Find the line in the entries below that contains "[LDA] tetragonal ordered". Repeat it exactly, and every line after it through the line that contains "[r2SCAN] tetragonal CuRh2Hf3".

__INFORMATION GIVEN__
╔══
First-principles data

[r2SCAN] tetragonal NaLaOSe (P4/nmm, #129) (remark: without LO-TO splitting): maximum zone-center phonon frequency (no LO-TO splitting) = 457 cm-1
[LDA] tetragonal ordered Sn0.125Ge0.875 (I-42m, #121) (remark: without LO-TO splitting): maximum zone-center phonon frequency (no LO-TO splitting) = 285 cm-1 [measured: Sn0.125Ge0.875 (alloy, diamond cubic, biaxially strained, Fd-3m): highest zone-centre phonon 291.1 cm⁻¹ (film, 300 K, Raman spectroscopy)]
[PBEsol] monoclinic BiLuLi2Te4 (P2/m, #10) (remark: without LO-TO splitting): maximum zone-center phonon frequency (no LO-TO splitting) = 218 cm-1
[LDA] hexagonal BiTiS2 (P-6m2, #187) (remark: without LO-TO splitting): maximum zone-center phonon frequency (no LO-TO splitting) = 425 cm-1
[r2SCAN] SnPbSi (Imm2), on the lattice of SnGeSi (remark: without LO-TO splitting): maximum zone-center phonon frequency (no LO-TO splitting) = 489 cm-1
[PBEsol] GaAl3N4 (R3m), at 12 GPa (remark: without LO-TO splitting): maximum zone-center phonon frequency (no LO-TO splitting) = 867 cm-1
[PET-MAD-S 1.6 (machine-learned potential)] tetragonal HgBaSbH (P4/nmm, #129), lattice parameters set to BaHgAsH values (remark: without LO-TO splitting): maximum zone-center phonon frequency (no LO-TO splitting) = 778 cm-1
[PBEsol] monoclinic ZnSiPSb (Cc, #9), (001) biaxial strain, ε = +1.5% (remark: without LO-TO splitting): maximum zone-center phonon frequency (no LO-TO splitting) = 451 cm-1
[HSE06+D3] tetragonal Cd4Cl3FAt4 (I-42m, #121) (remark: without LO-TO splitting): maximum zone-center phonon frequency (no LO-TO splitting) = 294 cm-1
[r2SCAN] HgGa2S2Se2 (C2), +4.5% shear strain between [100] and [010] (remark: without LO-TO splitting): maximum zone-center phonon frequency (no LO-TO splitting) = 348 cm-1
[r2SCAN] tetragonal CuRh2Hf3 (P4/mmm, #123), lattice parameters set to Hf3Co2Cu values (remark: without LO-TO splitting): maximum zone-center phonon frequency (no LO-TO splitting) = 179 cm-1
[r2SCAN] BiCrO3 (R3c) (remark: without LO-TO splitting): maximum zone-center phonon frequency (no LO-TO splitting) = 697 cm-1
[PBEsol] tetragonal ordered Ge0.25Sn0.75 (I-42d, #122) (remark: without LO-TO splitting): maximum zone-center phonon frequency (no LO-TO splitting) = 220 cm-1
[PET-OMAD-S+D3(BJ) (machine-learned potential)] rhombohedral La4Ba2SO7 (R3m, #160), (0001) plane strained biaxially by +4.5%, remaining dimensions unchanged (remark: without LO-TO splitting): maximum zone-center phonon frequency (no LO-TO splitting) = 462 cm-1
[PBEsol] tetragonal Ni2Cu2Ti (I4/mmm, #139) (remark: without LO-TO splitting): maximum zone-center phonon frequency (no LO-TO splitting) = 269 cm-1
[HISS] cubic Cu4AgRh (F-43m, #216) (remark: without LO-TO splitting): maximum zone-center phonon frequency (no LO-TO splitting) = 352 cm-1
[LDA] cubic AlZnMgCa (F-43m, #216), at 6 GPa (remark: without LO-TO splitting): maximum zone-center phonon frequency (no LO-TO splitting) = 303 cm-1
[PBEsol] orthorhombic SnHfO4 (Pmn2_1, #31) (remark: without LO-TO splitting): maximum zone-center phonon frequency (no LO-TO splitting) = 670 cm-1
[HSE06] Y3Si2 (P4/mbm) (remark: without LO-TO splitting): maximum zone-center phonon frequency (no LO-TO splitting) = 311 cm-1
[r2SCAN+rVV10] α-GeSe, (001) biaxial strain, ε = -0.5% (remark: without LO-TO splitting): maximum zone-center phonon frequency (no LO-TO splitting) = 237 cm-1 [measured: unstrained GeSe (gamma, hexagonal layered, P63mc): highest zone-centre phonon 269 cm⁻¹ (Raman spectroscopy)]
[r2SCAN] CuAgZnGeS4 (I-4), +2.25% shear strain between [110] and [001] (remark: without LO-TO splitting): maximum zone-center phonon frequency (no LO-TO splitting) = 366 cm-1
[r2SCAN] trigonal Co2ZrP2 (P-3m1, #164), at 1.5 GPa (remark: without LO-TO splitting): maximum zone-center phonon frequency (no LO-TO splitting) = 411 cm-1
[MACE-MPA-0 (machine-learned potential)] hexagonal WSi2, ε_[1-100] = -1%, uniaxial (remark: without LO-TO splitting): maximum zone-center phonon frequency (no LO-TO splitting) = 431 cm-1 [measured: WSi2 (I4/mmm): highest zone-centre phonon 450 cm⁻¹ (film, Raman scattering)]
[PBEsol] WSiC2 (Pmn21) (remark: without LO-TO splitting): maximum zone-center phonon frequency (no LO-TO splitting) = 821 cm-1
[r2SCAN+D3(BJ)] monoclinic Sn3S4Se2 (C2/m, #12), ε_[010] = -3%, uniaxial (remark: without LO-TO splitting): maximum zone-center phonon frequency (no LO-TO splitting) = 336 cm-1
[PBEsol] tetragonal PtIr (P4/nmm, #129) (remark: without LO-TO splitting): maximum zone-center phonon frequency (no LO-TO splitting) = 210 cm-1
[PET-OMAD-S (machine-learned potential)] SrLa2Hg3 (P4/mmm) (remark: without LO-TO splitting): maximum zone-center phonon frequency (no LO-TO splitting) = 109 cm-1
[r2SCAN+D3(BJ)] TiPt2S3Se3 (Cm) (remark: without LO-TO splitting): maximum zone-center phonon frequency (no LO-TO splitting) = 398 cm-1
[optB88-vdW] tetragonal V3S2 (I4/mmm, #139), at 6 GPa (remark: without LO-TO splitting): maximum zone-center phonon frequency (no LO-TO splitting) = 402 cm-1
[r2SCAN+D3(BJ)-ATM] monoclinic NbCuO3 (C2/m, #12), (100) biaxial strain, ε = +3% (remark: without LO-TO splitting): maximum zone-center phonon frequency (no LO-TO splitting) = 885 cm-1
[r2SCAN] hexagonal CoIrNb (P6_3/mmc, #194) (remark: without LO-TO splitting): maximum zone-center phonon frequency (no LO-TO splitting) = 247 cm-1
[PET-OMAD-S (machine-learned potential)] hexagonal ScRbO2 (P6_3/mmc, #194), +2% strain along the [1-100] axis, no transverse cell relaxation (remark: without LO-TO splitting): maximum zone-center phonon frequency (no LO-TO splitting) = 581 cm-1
╚══
╔══
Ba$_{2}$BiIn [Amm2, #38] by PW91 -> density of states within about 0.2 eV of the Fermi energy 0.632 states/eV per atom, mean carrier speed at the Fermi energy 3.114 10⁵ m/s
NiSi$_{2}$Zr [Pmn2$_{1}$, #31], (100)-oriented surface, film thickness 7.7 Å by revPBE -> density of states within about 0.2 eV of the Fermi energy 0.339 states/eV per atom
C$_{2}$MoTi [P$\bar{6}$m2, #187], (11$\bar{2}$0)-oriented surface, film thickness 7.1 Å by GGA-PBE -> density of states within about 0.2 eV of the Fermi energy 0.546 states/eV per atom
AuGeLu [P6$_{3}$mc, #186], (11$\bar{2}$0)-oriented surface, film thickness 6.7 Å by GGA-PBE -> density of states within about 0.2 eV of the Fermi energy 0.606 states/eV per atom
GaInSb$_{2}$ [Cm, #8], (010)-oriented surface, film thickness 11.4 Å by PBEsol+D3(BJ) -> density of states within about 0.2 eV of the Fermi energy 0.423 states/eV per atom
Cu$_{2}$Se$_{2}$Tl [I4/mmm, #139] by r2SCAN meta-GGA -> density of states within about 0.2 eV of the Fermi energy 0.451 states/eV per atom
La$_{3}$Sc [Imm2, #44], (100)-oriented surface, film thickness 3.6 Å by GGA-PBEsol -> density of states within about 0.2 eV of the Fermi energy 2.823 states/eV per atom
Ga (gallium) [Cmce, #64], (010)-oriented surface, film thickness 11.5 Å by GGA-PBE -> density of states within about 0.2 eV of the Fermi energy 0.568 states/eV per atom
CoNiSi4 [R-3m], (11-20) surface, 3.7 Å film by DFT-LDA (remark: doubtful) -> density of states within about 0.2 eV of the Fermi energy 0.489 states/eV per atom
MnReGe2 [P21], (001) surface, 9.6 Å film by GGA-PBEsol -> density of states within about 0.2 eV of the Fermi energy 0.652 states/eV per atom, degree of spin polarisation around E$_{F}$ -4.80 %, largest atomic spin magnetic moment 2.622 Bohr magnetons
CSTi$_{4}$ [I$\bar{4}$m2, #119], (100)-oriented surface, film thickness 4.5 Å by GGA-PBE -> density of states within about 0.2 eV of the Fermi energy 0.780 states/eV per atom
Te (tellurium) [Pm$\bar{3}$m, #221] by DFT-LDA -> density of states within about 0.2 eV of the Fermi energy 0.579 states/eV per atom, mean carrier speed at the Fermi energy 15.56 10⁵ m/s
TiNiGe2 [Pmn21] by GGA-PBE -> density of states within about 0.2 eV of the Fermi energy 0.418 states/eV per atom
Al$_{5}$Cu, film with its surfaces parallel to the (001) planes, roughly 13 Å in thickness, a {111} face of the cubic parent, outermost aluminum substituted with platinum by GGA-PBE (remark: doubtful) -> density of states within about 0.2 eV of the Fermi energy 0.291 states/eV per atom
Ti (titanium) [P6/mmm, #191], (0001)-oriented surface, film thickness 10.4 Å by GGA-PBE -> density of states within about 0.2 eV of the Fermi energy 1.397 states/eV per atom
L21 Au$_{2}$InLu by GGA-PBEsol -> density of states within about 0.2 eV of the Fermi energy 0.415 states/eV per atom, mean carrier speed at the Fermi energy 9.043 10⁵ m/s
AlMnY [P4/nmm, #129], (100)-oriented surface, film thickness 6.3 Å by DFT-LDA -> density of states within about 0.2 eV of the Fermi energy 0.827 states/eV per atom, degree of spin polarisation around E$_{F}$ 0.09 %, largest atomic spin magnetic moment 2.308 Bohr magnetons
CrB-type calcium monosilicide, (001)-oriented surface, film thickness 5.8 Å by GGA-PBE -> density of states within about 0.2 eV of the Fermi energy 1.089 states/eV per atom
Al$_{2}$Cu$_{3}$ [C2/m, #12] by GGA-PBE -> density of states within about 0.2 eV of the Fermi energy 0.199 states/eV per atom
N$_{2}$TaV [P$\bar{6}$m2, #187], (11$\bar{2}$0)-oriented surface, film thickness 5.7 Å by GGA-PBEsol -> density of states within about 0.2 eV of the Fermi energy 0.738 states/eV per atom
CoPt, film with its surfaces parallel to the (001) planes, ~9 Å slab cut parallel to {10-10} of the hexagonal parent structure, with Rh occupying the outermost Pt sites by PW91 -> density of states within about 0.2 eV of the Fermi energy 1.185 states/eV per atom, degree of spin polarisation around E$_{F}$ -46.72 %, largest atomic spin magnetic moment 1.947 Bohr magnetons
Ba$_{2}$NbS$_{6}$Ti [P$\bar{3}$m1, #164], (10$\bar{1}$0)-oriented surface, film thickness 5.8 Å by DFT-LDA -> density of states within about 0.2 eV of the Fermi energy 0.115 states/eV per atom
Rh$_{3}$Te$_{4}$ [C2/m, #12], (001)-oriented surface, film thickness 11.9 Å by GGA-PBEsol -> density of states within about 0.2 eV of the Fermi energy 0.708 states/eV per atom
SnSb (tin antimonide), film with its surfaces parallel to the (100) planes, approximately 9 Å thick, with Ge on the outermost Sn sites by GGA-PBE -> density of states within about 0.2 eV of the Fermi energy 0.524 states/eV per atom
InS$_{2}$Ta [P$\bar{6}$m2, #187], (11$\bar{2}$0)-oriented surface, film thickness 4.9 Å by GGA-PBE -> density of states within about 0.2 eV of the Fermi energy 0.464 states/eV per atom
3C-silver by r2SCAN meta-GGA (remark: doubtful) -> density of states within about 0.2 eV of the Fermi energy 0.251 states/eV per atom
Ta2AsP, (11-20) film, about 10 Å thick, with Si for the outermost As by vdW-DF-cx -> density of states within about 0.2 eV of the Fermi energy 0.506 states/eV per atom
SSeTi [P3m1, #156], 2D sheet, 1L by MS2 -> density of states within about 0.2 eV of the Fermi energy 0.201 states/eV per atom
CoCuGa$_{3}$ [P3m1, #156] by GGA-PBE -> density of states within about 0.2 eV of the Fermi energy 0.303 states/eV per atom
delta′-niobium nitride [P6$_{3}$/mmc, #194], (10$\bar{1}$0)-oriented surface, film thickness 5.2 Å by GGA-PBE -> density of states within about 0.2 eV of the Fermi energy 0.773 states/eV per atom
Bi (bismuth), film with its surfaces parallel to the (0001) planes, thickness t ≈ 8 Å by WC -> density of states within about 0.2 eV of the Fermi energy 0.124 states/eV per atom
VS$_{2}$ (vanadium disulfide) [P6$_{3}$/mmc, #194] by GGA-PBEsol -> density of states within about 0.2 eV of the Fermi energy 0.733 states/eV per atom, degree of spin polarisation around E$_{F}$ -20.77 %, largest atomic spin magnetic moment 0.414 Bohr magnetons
╚══
╔══
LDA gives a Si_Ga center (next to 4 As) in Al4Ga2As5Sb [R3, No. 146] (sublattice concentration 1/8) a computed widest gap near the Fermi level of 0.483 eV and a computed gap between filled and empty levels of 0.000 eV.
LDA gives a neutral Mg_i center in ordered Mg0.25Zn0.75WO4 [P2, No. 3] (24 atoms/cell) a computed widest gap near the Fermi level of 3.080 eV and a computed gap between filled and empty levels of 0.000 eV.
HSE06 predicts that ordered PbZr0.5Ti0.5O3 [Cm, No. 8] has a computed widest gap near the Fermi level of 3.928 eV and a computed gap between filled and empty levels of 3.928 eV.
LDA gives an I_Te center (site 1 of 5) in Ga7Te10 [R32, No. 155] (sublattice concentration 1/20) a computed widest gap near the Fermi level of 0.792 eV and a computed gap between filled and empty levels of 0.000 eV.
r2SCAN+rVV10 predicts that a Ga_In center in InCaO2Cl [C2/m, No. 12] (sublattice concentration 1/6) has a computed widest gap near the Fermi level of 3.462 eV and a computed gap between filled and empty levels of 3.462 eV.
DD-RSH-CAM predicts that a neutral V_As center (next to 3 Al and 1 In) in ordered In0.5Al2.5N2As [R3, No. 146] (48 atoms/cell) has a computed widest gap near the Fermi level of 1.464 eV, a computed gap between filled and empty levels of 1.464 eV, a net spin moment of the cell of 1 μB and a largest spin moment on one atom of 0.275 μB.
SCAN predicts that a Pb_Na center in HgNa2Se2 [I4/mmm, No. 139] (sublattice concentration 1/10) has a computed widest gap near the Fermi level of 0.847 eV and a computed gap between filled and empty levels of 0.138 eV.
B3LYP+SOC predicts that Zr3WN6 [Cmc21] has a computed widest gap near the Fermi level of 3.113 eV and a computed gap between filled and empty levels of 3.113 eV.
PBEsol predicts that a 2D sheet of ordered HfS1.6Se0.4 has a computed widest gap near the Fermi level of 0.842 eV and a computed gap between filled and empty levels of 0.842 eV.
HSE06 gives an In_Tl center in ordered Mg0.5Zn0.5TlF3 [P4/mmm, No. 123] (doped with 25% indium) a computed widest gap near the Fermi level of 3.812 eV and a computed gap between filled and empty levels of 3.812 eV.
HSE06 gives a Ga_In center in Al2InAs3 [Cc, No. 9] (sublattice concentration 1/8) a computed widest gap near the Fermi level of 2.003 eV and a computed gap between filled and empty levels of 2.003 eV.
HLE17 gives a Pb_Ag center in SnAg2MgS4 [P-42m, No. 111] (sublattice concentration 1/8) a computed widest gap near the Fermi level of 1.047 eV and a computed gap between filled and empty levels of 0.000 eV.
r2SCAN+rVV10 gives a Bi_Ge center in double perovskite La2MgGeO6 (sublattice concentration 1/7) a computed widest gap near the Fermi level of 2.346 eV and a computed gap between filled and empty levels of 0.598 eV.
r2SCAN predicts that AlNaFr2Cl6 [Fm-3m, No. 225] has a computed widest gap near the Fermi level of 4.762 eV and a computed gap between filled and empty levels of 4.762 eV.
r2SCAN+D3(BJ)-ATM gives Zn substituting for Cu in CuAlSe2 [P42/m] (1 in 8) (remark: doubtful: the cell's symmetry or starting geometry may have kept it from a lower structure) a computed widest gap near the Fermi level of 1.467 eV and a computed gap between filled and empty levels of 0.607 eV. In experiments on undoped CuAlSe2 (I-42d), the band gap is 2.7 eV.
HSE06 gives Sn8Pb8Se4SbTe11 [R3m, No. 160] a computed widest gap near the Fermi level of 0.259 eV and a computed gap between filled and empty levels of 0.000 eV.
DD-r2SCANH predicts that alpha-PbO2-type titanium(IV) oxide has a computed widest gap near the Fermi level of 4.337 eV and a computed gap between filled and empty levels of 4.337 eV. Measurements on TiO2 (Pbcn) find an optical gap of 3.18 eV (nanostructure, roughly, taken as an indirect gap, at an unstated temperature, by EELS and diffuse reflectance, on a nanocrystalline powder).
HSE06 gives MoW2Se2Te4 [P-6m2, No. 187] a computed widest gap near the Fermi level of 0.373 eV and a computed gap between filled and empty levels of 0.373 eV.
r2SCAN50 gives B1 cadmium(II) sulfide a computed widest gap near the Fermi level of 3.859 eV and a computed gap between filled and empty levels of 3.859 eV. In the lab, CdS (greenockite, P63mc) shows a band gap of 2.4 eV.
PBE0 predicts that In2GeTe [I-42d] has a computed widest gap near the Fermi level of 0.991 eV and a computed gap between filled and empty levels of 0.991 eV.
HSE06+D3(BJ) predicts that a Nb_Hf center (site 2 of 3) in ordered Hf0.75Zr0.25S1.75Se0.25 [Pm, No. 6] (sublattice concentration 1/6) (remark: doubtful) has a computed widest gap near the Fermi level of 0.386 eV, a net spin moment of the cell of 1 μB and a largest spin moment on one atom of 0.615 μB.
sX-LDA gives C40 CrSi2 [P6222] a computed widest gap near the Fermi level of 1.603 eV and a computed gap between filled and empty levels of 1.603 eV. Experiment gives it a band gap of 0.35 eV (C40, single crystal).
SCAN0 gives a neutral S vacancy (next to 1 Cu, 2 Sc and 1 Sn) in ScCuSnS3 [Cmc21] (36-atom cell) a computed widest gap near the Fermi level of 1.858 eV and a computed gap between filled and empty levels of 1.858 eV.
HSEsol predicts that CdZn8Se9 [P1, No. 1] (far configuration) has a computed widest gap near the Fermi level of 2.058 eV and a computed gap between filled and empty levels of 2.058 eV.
╚══
__RESPONSE__
[LDA] tetragonal ordered Sn0.125Ge0.875 (I-42m, #121) (remark: without LO-TO splitting): maximum zone-center phonon frequency (no LO-TO splitting) = 285 cm-1 [measured: Sn0.125Ge0.875 (alloy, diamond cubic, biaxially strained, Fd-3m): highest zone-centre phonon 291.1 cm⁻¹ (film, 300 K, Raman spectroscopy)]
[PBEsol] monoclinic BiLuLi2Te4 (P2/m, #10) (remark: without LO-TO splitting): maximum zone-center phonon frequency (no LO-TO splitting) = 218 cm-1
[LDA] hexagonal BiTiS2 (P-6m2, #187) (remark: without LO-TO splitting): maximum zone-center phonon frequency (no LO-TO splitting) = 425 cm-1
[r2SCAN] SnPbSi (Imm2), on the lattice of SnGeSi (remark: without LO-TO splitting): maximum zone-center phonon frequency (no LO-TO splitting) = 489 cm-1
[PBEsol] GaAl3N4 (R3m), at 12 GPa (remark: without LO-TO splitting): maximum zone-center phonon frequency (no LO-TO splitting) = 867 cm-1
[PET-MAD-S 1.6 (machine-learned potential)] tetragonal HgBaSbH (P4/nmm, #129), lattice parameters set to BaHgAsH values (remark: without LO-TO splitting): maximum zone-center phonon frequency (no LO-TO splitting) = 778 cm-1
[PBEsol] monoclinic ZnSiPSb (Cc, #9), (001) biaxial strain, ε = +1.5% (remark: without LO-TO splitting): maximum zone-center phonon frequency (no LO-TO splitting) = 451 cm-1
[HSE06+D3] tetragonal Cd4Cl3FAt4 (I-42m, #121) (remark: without LO-TO splitting): maximum zone-center phonon frequency (no LO-TO splitting) = 294 cm-1
[r2SCAN] HgGa2S2Se2 (C2), +4.5% shear strain between [100] and [010] (remark: without LO-TO splitting): maximum zone-center phonon frequency (no LO-TO splitting) = 348 cm-1
[r2SCAN] tetragonal CuRh2Hf3 (P4/mmm, #123), lattice parameters set to Hf3Co2Cu values (remark: without LO-TO splitting): maximum zone-center phonon frequency (no LO-TO splitting) = 179 cm-1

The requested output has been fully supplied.